I’ve found that the only way to get back to blogging is by writing some random posts. After a hiatus, it somehow becomes very difficult to write cohesive posts on a single topic. The words don’t come out as easily, the sentences don’t seem right, and I spend inordinate amounts of time trying to come up with enough material for my post. Finally, unable to come up with something I like, I abandon the post and add it to an ever-growing list of drafts that I never re-visit.

Anyhoo, for today’s random post, I talk about the threat posed by Java schools to the software profession and the threats that human rights activists, perverse secularists, and the UPA pose to this country.

First, Java schools. While there is long on-going debate in sociology on whether language determines thought (what is called the “linguistic relativity” principle, or the Sapir-Whorf hypothesis), that question in Computer Science is settled. In the world of programming, language does determine thought. Which is why Stroustrup had put in warnings for C programmers to think object-orientedly. Which is why most imperative programmers take refuge in the := and ! operators of SML when they first encounter functional programming. The language you program in makes you think a certain way. The trouble with teaching Java as the first language is that there is no way teachers can teach the way to think in Java (the object-oriented way) without the students undergoing a course in procedural languages. As a result, students end up thinking in way totally unsuited to the language – a class becomes something you create because the language forces you to, and a place where you dump everything that your program needs. Objects become mechanisms to get at the members without the notion of what it means to instantiate something. Access control mechanisms become a unnecessary distraction – if you want a class to access a member in a different class, make the member public. The signature of “main” - “public static void main (string [] args) introduces problems of its own that have been detailed in ACM papers here and here. Beyond these problems, Java abstracts away some of the most critical concepts in Computer science – pointers, memory management, the idea that resources are finite, and the dilemmas programmers face in using and implementing data structures.

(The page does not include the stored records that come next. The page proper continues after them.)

{"formula": "orthorhombic LaYSc2O6(010) surface", "sg": "Pmn2_1, #31", "case": "t_film = 11.5 Å", "xc": "GGA-PBEsol", "ionization potential [eV]": 5.6}
{"formula": "orthorhombic Be2CdSe3(010) surface", "sg": "Fdd2, #43", "case": "t_film = 17.4 Å", "xc": "PBEsol+D3", "ionization potential [eV]": 5.7}
{"formula": "tetragonal Ag2ZnSiO4(100) surface", "sg": "I-4, #82", "case": "t_film = 9.9 Å", "xc": "GGA-PBEsol", "ionization potential [eV]": 6.3}
{"formula": "hexagonal LiAuC2(11-20) surface", "sg": "P-6m2, #187", "case": "t_film = 9.4 Å", "xc": "DFT-LDA", "ionization potential [eV]": 6.1}
{"formula": "monoclinic CdHg2Te3(010) surface", "sg": "Cc, #9", "case": "t_film = 20.7 Å", "xc": "r²SCAN", "ionization potential [eV]": 5.1}
{"formula": "tetragonal ordered CdSn0.5Si0.5As2(100) surface", "sg": "I-4, #82", "case": "t_film = 12.0 Å", "xc": "HSE", "ionization potential [eV]": 5.0}
{"formula": "Cd2SPo", "sg": "I-42d", "case": "(110) surface, 4.4 Å film", "xc": "r²SCAN", "ionization potential [eV]": 5.7}
{"formula": "SrMn2F6", "sg": "P-31m", "case": "(10-11) surface, 7.0 Å film", "xc": "r2SCAN+rVV10", "ionization potential [eV]": 5.0}
{"formula": "monoclinic InGa2Te3", "sg": "C2/m, #12", "case": "ultrathin sheet, 1-layer", "xc": "rev-vdW-DF2", "ionization potential [eV]": 5.2}
{"formula": "trigonal NaRhS2(11-20) surface", "sg": "P-3m1, #164", "case": "t_film = 10.8 Å", "xc": "rev-vdW-DF2", "ionization potential [eV]": 4.8}
{"formula": "H2P2ZrO6", "sg": "P-3", "case": "sheet, 1 layer", "xc": "DFT-LDA", "ionization potential [eV]": 7.1}
{"formula": "Li2RaSiS4", "sg": "I-42m", "case": "(100) surface, 13.2 Å film", "xc": "GGA-PBEsol", "ionization potential [eV]": 5.9}
{"formula": "KSnFBr2", "sg": "P21/m", "case": "sheet, 2 layers", "xc": "HSE12s", "ionization potential [eV]": 6.4}
{"formula": "rhombohedral ordered AlP0.4As0.4Sb0.2(11-20) surface", "sg": "R3m, #160", "case": "t_film = 4.0 Å", "xc": "r²SCAN", "ionization potential [eV]": 5.9}
{"formula": "orthorhombic Y3Sc2InN6(010) surface", "sg": "Cmmm, #65", "case": "t_film = 7.1 Å", "xc": "HSE", "ionization potential [eV]": 3.9}
{"formula": "tetragonal Al2GeS(110) surface", "sg": "I-42d, #122", "case": "t_film = 7.9 Å", "xc": "EV93", "ionization potential [eV]": 4.6}
{"formula": "GaAlAs2", "sg": "Imm2", "case": "(100) surface, 9.3 Å film", "xc": "r2SCAN+D3(BJ)", "ionization potential [eV]": 4.9}
{"formula": "Cd2ZnSe3", "sg": "Cmc21", "case": "(110) surface, 12.3 Å film", "xc": "PBEsol+D3", "ionization potential [eV]": 5.8}
{"formula": "cubic MgAgP(110) surface", "sg": "F-43m, #216", "case": "t_film = 4.3 Å", "xc": "HSE", "ionization potential [eV]": 4.5}
{"formula": "NiAlS2", "sg": "I-42d", "case": "(110) surface, 3.7 Å film", "xc": "r²SCAN", "ionization potential [eV]": 5.4}
{"formula": "K2AgVS4", "sg": "Fddd", "case": "(010) surface, 12.8 Å film", "xc": "HISS", "ionization potential [eV]": 5.7}
{"formula": "rhombohedral ordered Cd0.2Hg0.8Se0.4Te0.6(11-20) surface", "sg": "R3m, #160", "case": "t_film = 6.8 Å", "xc": "TASK", "ionization potential [eV]": 5.3}
{"formula": "rhombohedral La2FeSnO6(11-20) surface", "sg": "R-3, #148", "case": "t_film = 11.6 Å", "xc": "HSE", "remark": "not the ground state; doubtful", "ionization potential [eV]": 5.7}
{"formula": "tetragonal RbK2NbO4(100) surface", "sg": "I-42m, #121", "case": "t_film = 8.9 Å", "xc": "r²SCAN", "ionization potential [eV]": 5.4}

The trigger for this rant is a bunch of interviews that my teammates and I are conducting to hire summer interns. Our target pool are the students from the IITs, most with very high GPAs (think 8.8+/10) and two years into their B.Tech courses. All of them have done 3-4 academic projects, and some of them, internships in places like Adobe. Due to their relative immaturity, what we look for are programming basics – choosing data structures, programming recursive algorithms, and some Computer science fundamentals in areas like networking, OSes, or OOAD (depending on the students’ coursework). To our surprise, we found that while most of the students knew the commonly used data structures, very few could choose the appropriate one for the problem at hand. Still fewer got the implementations right, and most wrote code as though they were in programmer utopia – infinite memory, infinite resources, and nothing bad ever happening in the environment. The bigger problem was that not one bloke I interviewed was able to find and debug problems in their code.

There also seems to be this idea gaining ground, particularly amongst the Phd-types that teach courses at the IITs, that programming is secondary to Computer Science, and what matters is “researchy” topics, like IR, machine learning, large scale algorithms or such. At the same time, there is tremendous pressure on the IITs to evolve from being teaching institutions into research institutions. Because they cannot attract talent at the graduate level, it seems professors are taking the route to make the undergraduate program a research program. Good programming techniques and sound concepts of software engineering become “implementation detail”. And writing good code, tests, and having the ability to debug programs is lost on a whole generation of Computer science undergraduates.

Or maybe I’m just being paranoid.

[Postscript: I realized rather late, that this post had become too huge for me to add my second rant. I’ll be posting it separately.]